CHEAP AIR CONNECTIVITY
One hundred years since the first manned flight, roughly 400 commercial flights operate each day in India. This is in stark contrast to the US where, with one fourth of India’s population, there are 40,000 flights a day. If India were to emulate the US economy, today’s 400 flights would rise to nearly 160,000. This gap makes promoters of low-cost air travel salivate. Environmentalists pray that far fewer of the 5,475,000,000 Indians who now take the train each year will take to the skies as the economy grows.
CLIPP MY WINGS
Around 5,000 participants from over 200 countries attended the World Summit of the Information Society in Geneva from December 10-12. Their participation generated about 10,000 tons of the CO2 emissions that contribute to global warming.
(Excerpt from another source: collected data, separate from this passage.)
Computed values

Q: What does TPSSh give for LaNaSeSO8 (space group P3m1) (on the lattice of LaAgSeSO8)?
A: The calculated smallest direct gap is 5.163 eV.

Q: What does MEAM (force field) give for Ni5Pt4 (space group I4/mmm) ((001) in-plane biaxial strain of -0.8%)?
A: The energy relative to the unstrained cell is 1.304 meV/atom and the mean in-plane stress, positive in tension is -2.083 GPa.

Q: What does PBEsol give for cubic scandium fluoride (ε_[110] = -2%, uniaxial)?
A: The static permittivity is 8.1.

Task: estimate the HISS result for Li7In (space group P-1).
Answer: lowest optical phonon at the zone centre (negative if imaginary) 84.55 cm⁻¹

Task: estimate the r2SCAN result for C4NbW2Zr (space group Imma) (ordered Imma structure with 46% unlike-atom pairs).
Answer: energy of formation -0.39 eV per atom

Q: What does r2SCAN give for Mo2NiW3 (space group Amm2) (external pressure of 8 GPa)?
A: The density of states within about 0.2 eV of the Fermi level is 1.117 states/eV per atom.

Q: What does PBEsol give for ordered Cd0.5Zn0.5O (space group I41/amd) (external pressure of 5 GPa)?
A: The volume is 11.2 Å³ per atom.

Task: estimate the EAM (force field) result for W2Mo2Ni (space group P1).
Answer: shear modulus (Hill average) 106.9 GPa, Young's modulus (Hill average) 278.7 GPa, Poisson's ratio (Hill average) 0.303, longitudinal speed of sound in a polycrystal 5.294 km/s, transverse speed of sound in a polycrystal 2.813 km/s and elastic Debye temperature 377.8 K

Task: estimate the HSE06 result for Sr2AuO2I (space group R-3m).
Answer: calculated band gap 3.63 eV

In the lab, unstrained Y2O3 (Ia-3) shows a density of 5.01 g/cm³ (theoretical density).
Q: What does r2SCAN give for Gd2S3-type yttria (space group Pnma) ((001) in-plane biaxial strain of -0.8%)?
A: The lattice constant a is 5.929 Å, the lattice constant b is 3.290 Å, the lattice constant c is 13.03 Å, the density is 5.901 g/cm³, the mean distance to the nearest neighbour is 2.260 Å and the shortest distance from O to its first shell of neighbours is 2.212 Å.

Task: estimate the r2SCAN result for ordered Ta3W0.5Mo0.5 (space group Cmmm).
Answer: density 16.24 g/cm³ and mean distance to the nearest neighbour 2.807 Å

Q: What does AM05 give for FeMn4Ni4Pt (space group P4mm) ((001) in-plane biaxial strain of -0.8%)?
A: The net moment is 1.99 μB per atom.

Q: What does PET-OMat-S (machine-learned potential) give for C5Mo3VW (space group Amm2)?
A: The bulk modulus is 343 GPa.

Q: What does r2SCAN+D3(BJ) give for I4MgV (space group P2/m)?
A: The energy of formation is -1.27 eV per atom.

Q: What does optB88-vdW give for Ag2CoSnS4 (space group I-4) (remark: doubtful: the gap is so narrow that the bands may be crossed or inverted)?
A: The calculated band gap is 0.11 eV.

Task: estimate the HSE06 result for As6BiK3Se12 (space group P-3) (+2% strain along the [1-100] axis, no transverse cell relaxation).
Answer: calculated band gap 2.10 eV

Task: estimate the LDA result for Ag2BePbS4 (space group I-42m) (remark: doubtful: it includes the strain energy of another functional's geometry).
Answer: energy of formation -0.36 eV per atom

Task: estimate the r2SCAN result for CrNi6Pb (space group P4/mmm).
Answer: density of states within about 0.2 eV of the Fermi level 0.951 states/eV per atom, spin polarisation near the Fermi level 46.38 % and largest spin moment on one atom 2.273 μB

Q: What does Stillinger-Weber (force field) give for Cd6S2Se3Te (space group Cm) ((001) in-plane biaxial strain of +0.8%)?
A: The energy relative to the unstrained cell is 1.099 meV/atom and the mean in-plane stress, positive in tension is 0.796 GPa.

Q: What does SevenNet-0 (machine-learned potential) give for Cu2HgSeSnTe3 (space group Cm)?
A: The bulk modulus is 46 GPa.

Task: estimate the PBEsol result for Bi4HfPt4Zr2 (space group Ama2) (remark: doubtful: the gap is so narrow that the bands may be inverted).
Answer: hole mass (harmonic mean over directions) 0.361 m_e

Q: What does HSE06@PBE give for ordered CdS0.5Se0.5 (space group P3m1) (under +3.38% shear between [11-20] and [1-100])?
A: The calculated smallest direct gap is 1.433 eV.

Task: estimate the PBEsol result for CuRu4Ta3 (space group Pmmm) (ε_[001] = +1%, uniaxial).
Answer: volume 14.9 Å³ per atom

Task: estimate the r2SCAN+rVV10 result for carbon dioxide (CO2) (space group Pbcn) (remark: doubtful).
Answer: hole mass (harmonic mean over directions) 3.565 m_e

First-principles data

- CaV$_4$O$_6$ [P2$_1$/m, monoclinic]: r2SCAN+U ρ$_{calc}$ 4.90 g/cm³, ΔE vs. competing phases 17 meV per atom
- BaV2O6 [C222]: DFT-r2SCAN ρ$_{calc}$ 3.92 g/cm³, ΔE vs. competing phases -14 meV per atom, atomization energy per atom 6.00 eV/atom
- beta-NaFeO2-type magnesium silicon nitride: DFT-r2SCAN ρ$_{calc}$ 3.16 g/cm³, ΔE vs. competing phases -216 meV per atom, atomization energy per atom 5.36 eV/atom; vs observed: density 3140 kg/m³ (ceramic, 300 K)
- Na3AlF6 [Immm]: DFT-r2SCAN ρ$_{calc}$ 2.84 g/cm³, ΔE vs. competing phases 68 meV per atom, atomization energy per atom 4.54 eV/atom; vs observed: Na3AlF6 (monoclinic, P21/c): density 2.9 g/cm³ (293 K)
- Ti$_4$CO$_5$ [C2/m, monoclinic]: DFT-r2SCAN ρ$_{calc}$ 4.34 g/cm³, ΔE vs. competing phases 51 meV per atom, atomization energy per atom 6.81 eV/atom, DOS at E$_F$ 0.39 per eV per atom
- Re$_2$Co$_3$Al [Cmmm, orthorhombic]: DFT-r2SCAN ρ$_{calc}$ 12.95 g/cm³, ΔE vs. competing phases 124 meV per atom, atomization energy per atom 5.47 eV/atom, DOS at E$_F$ 0.43 per eV per atom
- Cr3P [I-4]: DFT-r2SCAN ρ$_{calc}$ 6.01 g/cm³, ΔE vs. competing phases 49 meV per atom, atomization energy per atom 3.72 eV/atom, DOS at E$_F$ 0.24 per eV per atom; vs observed: density 6.2 g/cm³ (tetragonal)
- Sr$_3$Ni$_2$H$_9$ [I4/mmm, tetragonal]: DFT-r2SCAN ρ$_{calc}$ 4.36 g/cm³, ΔE vs. competing phases 34 meV per atom, atomization energy per atom 3.03 eV/atom, DOS at E$_F$ 0.07 per eV per atom
- VMnCoGa [P-43m, cubic]: DFT-r2SCAN ρ$_{calc}$ 7.92 g/cm³, ΔE vs. competing phases 53 meV per atom, atomization energy per atom 4.13 eV/atom, DOS at E$_F$ 0.52 per eV per atom
- alpha-silver antimony disulfide [C2/c, monoclinic]: r2SCAN+rVV10 ρ$_{calc}$ 5.25 g/cm³, ΔE vs. competing phases -4 meV per atom, atomization energy per atom 3.29 eV/atom; vs observed: density 5.25 g/cm³ (miargyrite)
- Ti$_8$O$_{13}$ [R-3, rhombohedral]: r2SCAN+U ρ$_{calc}$ 3.88 g/cm³, ΔE vs. competing phases 36 meV per atom
- Li2VSiO5 [P4/nmm]: r2SCAN+U ρ$_{calc}$ 3.21 g/cm³, ΔE vs. competing phases -5 meV per atom
- RbSrCl₃ [R-3, rhombohedral]: DFT-r2SCAN ρ$_{calc}$ 2.56 g/cm³, ΔE vs. competing phases 34 meV per atom, atomization energy per atom 3.87 eV/atom
- TiPtAl [P63/mmc]: DFT-r2SCAN ρ$_{calc}$ 9.76 g/cm³, ΔE vs. competing phases 9 meV per atom, atomization energy per atom 5.64 eV/atom, DOS at E$_F$ 0.48 per eV per atom
- Ca$_3$P$_4$ [Fdd2, orthorhombic]: r2SCAN+rVV10 ρ$_{calc}$ 2.62 g/cm³, ΔE vs. competing phases 20 meV per atom, atomization energy per atom 4.12 eV/atom
- CaAg$_2$SnS$_4$ [I-42m, tetragonal]: r2SCAN+rVV10 ρ$_{calc}$ 4.16 g/cm³, ΔE vs. competing phases 79 meV per atom, atomization energy per atom 3.82 eV/atom
- BaTiN₂ [P4/nmm, tetragonal]: DFT-r2SCAN ρ$_{calc}$ 5.55 g/cm³, ΔE vs. competing phases -117 meV per atom, atomization energy per atom 5.60 eV/atom
- CaFe$_5$As$_3$ [P2$_1$/m, monoclinic]: DFT-r2SCAN ρ$_{calc}$ 6.62 g/cm³, ΔE vs. competing phases 41 meV per atom, atomization energy per atom 4.10 eV/atom, DOS at E$_F$ 0.40 per eV per atom
- AlTe [Fm-3m]: vdW-DF-cx ρ$_{calc}$ 5.21 g/cm³, ΔE vs. competing phases 107 meV per atom, DOS at E$_F$ 0.41 per eV per atom
- Fe$_4$Ir [R-3m, rhombohedral]: DFT-r2SCAN ρ$_{calc}$ 11.03 g/cm³, ΔE vs. competing phases 5 meV per atom, atomization energy per atom 5.29 eV/atom, DOS at E$_F$ 0.36 per eV per atom
- Rb3MnO3 [P21/c]: r2SCAN+U ρ$_{calc}$ 4.19 g/cm³, ΔE vs. competing phases -48 meV per atom
- Na2Ti3O7-type lithium trititanate: DFT-r2SCAN ρ$_{calc}$ 3.43 g/cm³, ΔE vs. competing phases 20 meV per atom, atomization energy per atom 6.16 eV/atom
- CaLaC [R3m, rhombohedral]: DFT-r2SCAN ρ$_{calc}$ 3.75 g/cm³, ΔE vs. competing phases 92 meV per atom, atomization energy per atom 4.64 eV/atom, DOS at E$_F$ 0.40 per eV per atom
- TiMnH$_4$ [P4/mmm, tetragonal]: DFT-r2SCAN ρ$_{calc}$ 4.31 g/cm³, ΔE vs. competing phases 11 meV per atom, atomization energy per atom 3.16 eV/atom, DOS at E$_F$ 0.23 per eV per atom
- LiY2GaO [P4/mmm]: DFT-r2SCAN ρ$_{calc}$ 5.00 g/cm³, ΔE vs. competing phases -21 meV per atom, atomization energy per atom 4.73 eV/atom, DOS at E$_F$ 0.18 per eV per atom
- Ca$_4$YSe$_5$ [R-3m, rhombohedral]: DFT-r2SCAN ρ$_{calc}$ 4.20 g/cm³, ΔE vs. competing phases 6 meV per atom, atomization energy per atom 4.77 eV/atom, DOS at E$_F$ 0.14 per eV per atom
- Hf$_2$ReCo$_3$ [P6$_3$/mmc, hexagonal]: DFT-r2SCAN ρ$_{calc}$ 13.78 g/cm³, ΔE vs. competing phases 42 meV per atom, atomization energy per atom 6.03 eV/atom, DOS at E$_F$ 0.77 per eV per atom
- Hf2VC3 [Immm]: DFT-r2SCAN ρ$_{calc}$ 10.84 g/cm³, ΔE vs. competing phases 147 meV per atom, atomization energy per atom 7.49 eV/atom, DOS at E$_F$ 0.35 per eV per atom
- Ca3Cd [Pnma], no spin: DFT-r2SCAN ρ$_{calc}$ 2.64 g/cm³, atomization energy per atom 2.02 eV/atom, DOS at E$_F$ 0.955 per eV per atom
- MgTi$_4$Co$_5$ [P4/mmm, tetragonal]: DFT-r2SCAN ρ$_{calc}$ 6.30 g/cm³, ΔE vs. competing phases 11 meV per atom, atomization energy per atom 4.73 eV/atom, DOS at E$_F$ 0.45 per eV per atom
- ThMoSi$_2$ [Cmcm, orthorhombic]: DFT-r2SCAN ρ$_{calc}$ 8.32 g/cm³, ΔE vs. competing phases 67 meV per atom, atomization energy per atom 5.75 eV/atom, DOS at E$_F$ 0.65 per eV per atom
- ZnMnTi₂O₆ [R-3, rhombohedral]: r2SCAN+U ρ$_{calc}$ 4.88 g/cm³, ΔE vs. competing phases 7 meV per atom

A clever Swiss foundation called CLIPP sells “climate tickets”. These voluntary contributions, which amount to roughly 6.5 euros ($8) per hour flown, are invested in projects that foster the use of renewable energies or a more efficient use of energy. We are going to join.
http://www.clipp.org/
DOORS EAST NEXT
India is a giant economy and an extraordinary mix of cultures. There are more computer scientists in Bangalore than there are in Silicon Valley. The city has more inhabitants than the whole of Finland, but 70 per cent of India’s population still lives on the land. All these lives will change in the years ahead — in good ways and bad. Doors of Perception can play a modest but important role in these changes by promoting approaches to design that foster sustainability and social quality. We can ask pertinent questions, connect people and ideas together, and enable the critical exchange of knowledge between projects. Over the coming weeks, we will develop a Doors East activity plan for the coming years.